** Work order **
According to the text about Southern potato salad, into what size pieces should the potatoes be diced?

More cookout sides/salads: Classic Macaroni Salad | Cowboy Pasta Salad | Coleslaw

Before You Get Started
A few small things make the difference between flat potato salad and the kind people come back for.
- Season generously and taste. Salt the cooking water and the finished salad. Under-seasoning is the top reason potato salad tastes bland.
- Don’t overcook the potatoes. Pull them as soon as a fork slides in easily so they hold their shape instead of turning mushy.
- Chill before serving. Give it at least an hour in the fridge so the dressing soaks in and the flavors come together.
recipe walk-through
How to Make Southern Potato Salad
See the recipe card below for full, detailed instructions
This comes together in a few easy stages. See the recipe card below for full instructions and measurements.
- TIP: Have your hard-boiled eggs cooked and cooled before you start; my guide to perfect hard-boiled eggs covers the easiest way.
Step 1: Boil the potatoes
Peel and dice the potatoes into 1-inch pieces so they cook evenly. Add them to a pot of salted water and boil just until fork-tender, about 10 minutes.
Drain well and spread them out to cool and dry.
- Salt the potatoes as they dry: A light sprinkle while the potatoes cool helps them soak up more dressing.
Step 2: Make the dressing
In a large bowl, whisk together the mayonnaise, mustard, pickle relish, garlic powder, sugar, and vinegar until smooth.
Taste it now and adjust before the potatoes go in.
- Make it your own: Swap in Miracle Whip for a tangier dressing, or use chopped dill pickles in place of sweet relish.

Step 3: Fold everything together
Add the cooled potatoes to the dressing and stir gently to coat. Fold in the eggs, celery, and green onions, keeping the motion light so the potatoes stay intact.
Season with salt and pepper to taste.

Step 4: Chill and serve
Cover and refrigerate for at least an hour before serving. Just before it hits the table, sprinkle the top with paprika and a few extra egg slices for color.
Best Potatoes for Potato Salad
Russet potatoes are my go-to here because they hold their shape and soak up the dressing. Red potatoes, new potatoes, or Yukon Golds all work too; just pick a variety that stays firm when cooked.
I love reds and whites because you can leave the skins on. Russets need peeling, but they give the best texture, which is why I reach for them in homemade potato salad.

** Supplied information **
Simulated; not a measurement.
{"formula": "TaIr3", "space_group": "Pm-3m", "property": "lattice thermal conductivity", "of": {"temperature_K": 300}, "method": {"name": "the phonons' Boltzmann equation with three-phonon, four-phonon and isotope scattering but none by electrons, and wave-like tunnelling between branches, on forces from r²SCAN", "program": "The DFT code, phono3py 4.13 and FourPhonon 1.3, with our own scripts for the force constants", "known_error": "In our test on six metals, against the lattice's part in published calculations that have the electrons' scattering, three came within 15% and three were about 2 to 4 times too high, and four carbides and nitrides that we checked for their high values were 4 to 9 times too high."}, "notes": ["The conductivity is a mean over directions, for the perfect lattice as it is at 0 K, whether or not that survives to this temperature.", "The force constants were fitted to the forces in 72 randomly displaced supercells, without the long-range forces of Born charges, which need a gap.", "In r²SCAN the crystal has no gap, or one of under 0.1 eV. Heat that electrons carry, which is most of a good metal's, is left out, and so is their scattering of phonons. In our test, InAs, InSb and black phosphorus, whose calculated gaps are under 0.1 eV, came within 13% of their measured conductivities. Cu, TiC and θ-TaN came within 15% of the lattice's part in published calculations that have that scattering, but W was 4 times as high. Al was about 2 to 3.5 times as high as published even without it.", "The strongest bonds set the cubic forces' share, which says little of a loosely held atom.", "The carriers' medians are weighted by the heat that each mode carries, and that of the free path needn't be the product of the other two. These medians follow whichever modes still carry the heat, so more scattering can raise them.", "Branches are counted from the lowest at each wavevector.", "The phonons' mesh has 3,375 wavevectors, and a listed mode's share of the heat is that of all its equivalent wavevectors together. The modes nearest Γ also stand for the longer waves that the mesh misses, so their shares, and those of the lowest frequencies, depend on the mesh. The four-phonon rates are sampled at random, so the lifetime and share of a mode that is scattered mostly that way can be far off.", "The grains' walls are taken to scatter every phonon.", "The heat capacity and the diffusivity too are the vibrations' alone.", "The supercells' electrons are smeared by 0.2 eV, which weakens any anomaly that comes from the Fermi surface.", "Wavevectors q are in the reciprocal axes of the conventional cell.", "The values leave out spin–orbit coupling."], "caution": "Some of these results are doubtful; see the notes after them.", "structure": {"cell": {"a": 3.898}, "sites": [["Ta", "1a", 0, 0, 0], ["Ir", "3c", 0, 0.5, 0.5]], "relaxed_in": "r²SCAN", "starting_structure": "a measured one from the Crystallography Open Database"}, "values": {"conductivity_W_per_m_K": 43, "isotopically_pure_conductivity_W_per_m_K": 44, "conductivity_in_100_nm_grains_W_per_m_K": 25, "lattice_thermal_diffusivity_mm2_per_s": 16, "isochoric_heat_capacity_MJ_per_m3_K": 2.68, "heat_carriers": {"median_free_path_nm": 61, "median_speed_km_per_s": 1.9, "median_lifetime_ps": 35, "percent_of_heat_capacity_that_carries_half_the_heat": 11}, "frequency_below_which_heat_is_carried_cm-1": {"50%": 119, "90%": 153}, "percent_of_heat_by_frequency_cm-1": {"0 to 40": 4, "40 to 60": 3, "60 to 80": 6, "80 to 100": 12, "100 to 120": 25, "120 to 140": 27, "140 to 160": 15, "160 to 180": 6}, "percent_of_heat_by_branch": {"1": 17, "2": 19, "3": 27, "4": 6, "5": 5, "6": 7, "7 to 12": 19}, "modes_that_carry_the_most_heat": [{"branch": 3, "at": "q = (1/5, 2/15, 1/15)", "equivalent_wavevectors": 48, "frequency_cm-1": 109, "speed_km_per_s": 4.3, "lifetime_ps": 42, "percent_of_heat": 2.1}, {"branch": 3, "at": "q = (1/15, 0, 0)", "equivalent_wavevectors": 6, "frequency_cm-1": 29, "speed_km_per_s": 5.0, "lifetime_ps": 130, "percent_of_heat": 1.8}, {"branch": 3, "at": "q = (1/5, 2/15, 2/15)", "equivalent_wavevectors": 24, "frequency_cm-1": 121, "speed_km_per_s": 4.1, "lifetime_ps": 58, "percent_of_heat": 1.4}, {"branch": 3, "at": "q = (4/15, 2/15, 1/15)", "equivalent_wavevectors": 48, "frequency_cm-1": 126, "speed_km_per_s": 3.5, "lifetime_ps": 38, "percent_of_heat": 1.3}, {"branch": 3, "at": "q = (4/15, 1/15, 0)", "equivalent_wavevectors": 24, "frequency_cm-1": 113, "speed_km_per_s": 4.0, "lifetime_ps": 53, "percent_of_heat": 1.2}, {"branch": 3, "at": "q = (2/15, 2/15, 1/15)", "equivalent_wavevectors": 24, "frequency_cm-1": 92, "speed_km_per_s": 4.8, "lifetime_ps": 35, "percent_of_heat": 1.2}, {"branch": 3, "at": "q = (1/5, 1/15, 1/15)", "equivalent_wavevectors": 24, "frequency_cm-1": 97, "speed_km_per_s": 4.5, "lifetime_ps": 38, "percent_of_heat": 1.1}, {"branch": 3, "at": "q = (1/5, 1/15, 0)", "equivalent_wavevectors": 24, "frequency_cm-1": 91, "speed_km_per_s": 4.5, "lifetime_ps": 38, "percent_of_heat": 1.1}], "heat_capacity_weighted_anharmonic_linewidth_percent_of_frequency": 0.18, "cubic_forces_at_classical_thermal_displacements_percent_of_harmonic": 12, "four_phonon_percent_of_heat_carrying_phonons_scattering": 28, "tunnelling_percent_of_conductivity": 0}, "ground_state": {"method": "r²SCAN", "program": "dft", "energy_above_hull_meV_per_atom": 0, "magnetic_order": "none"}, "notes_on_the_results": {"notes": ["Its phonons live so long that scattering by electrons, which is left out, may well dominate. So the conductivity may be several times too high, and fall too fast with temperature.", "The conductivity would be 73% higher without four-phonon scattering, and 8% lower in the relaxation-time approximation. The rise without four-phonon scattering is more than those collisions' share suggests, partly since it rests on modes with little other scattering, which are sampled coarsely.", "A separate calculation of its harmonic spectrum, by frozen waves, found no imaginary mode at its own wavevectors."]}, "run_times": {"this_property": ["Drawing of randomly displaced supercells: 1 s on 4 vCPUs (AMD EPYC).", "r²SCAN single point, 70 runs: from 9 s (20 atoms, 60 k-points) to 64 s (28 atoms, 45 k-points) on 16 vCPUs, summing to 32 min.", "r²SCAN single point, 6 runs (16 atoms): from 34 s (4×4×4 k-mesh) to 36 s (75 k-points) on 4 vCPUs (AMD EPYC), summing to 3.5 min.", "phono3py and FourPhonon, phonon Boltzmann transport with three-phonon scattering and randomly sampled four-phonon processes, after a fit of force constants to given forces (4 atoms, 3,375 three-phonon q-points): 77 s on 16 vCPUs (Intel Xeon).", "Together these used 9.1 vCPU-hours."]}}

==

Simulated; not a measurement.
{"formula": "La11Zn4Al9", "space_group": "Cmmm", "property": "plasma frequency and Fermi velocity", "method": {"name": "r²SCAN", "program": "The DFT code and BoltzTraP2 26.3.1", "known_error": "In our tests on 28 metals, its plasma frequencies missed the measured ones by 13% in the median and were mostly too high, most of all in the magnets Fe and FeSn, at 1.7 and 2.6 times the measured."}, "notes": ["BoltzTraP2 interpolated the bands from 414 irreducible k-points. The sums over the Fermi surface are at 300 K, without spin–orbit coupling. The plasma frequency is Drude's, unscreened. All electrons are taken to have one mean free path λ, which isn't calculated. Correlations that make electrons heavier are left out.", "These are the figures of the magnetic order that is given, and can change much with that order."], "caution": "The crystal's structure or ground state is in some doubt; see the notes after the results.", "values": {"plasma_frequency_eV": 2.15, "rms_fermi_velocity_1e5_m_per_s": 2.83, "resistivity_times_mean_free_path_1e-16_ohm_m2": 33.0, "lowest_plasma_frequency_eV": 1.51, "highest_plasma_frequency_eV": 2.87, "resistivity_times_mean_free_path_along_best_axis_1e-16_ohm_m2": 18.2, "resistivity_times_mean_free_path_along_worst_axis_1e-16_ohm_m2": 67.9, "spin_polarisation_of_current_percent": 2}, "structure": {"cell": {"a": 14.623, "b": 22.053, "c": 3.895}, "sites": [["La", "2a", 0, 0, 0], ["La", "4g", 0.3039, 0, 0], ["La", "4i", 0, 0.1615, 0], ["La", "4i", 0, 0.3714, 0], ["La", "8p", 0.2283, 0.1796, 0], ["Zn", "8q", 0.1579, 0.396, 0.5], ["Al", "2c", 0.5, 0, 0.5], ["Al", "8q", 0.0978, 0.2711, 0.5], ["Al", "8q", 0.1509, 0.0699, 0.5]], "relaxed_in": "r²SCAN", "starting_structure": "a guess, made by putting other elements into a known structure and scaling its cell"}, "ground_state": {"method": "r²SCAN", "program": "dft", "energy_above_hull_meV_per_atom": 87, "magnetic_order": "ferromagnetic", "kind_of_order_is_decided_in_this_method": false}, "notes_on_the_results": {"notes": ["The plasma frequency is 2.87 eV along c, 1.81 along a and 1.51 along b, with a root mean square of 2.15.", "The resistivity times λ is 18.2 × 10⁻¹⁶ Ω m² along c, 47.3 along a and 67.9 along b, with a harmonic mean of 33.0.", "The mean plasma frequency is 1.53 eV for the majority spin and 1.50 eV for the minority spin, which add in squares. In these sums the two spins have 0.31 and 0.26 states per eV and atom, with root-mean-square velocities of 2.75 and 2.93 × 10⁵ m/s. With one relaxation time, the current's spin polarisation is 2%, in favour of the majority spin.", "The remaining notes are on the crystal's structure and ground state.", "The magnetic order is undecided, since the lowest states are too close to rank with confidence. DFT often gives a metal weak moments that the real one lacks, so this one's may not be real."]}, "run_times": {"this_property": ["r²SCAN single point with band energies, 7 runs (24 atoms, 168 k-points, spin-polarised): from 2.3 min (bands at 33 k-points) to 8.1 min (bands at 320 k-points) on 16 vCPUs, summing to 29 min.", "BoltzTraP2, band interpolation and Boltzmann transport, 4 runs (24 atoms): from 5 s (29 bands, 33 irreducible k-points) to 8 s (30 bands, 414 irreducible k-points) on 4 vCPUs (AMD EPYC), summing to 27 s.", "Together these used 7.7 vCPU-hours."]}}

** Output of the task **
The potatoes should be diced into 1-inch pieces.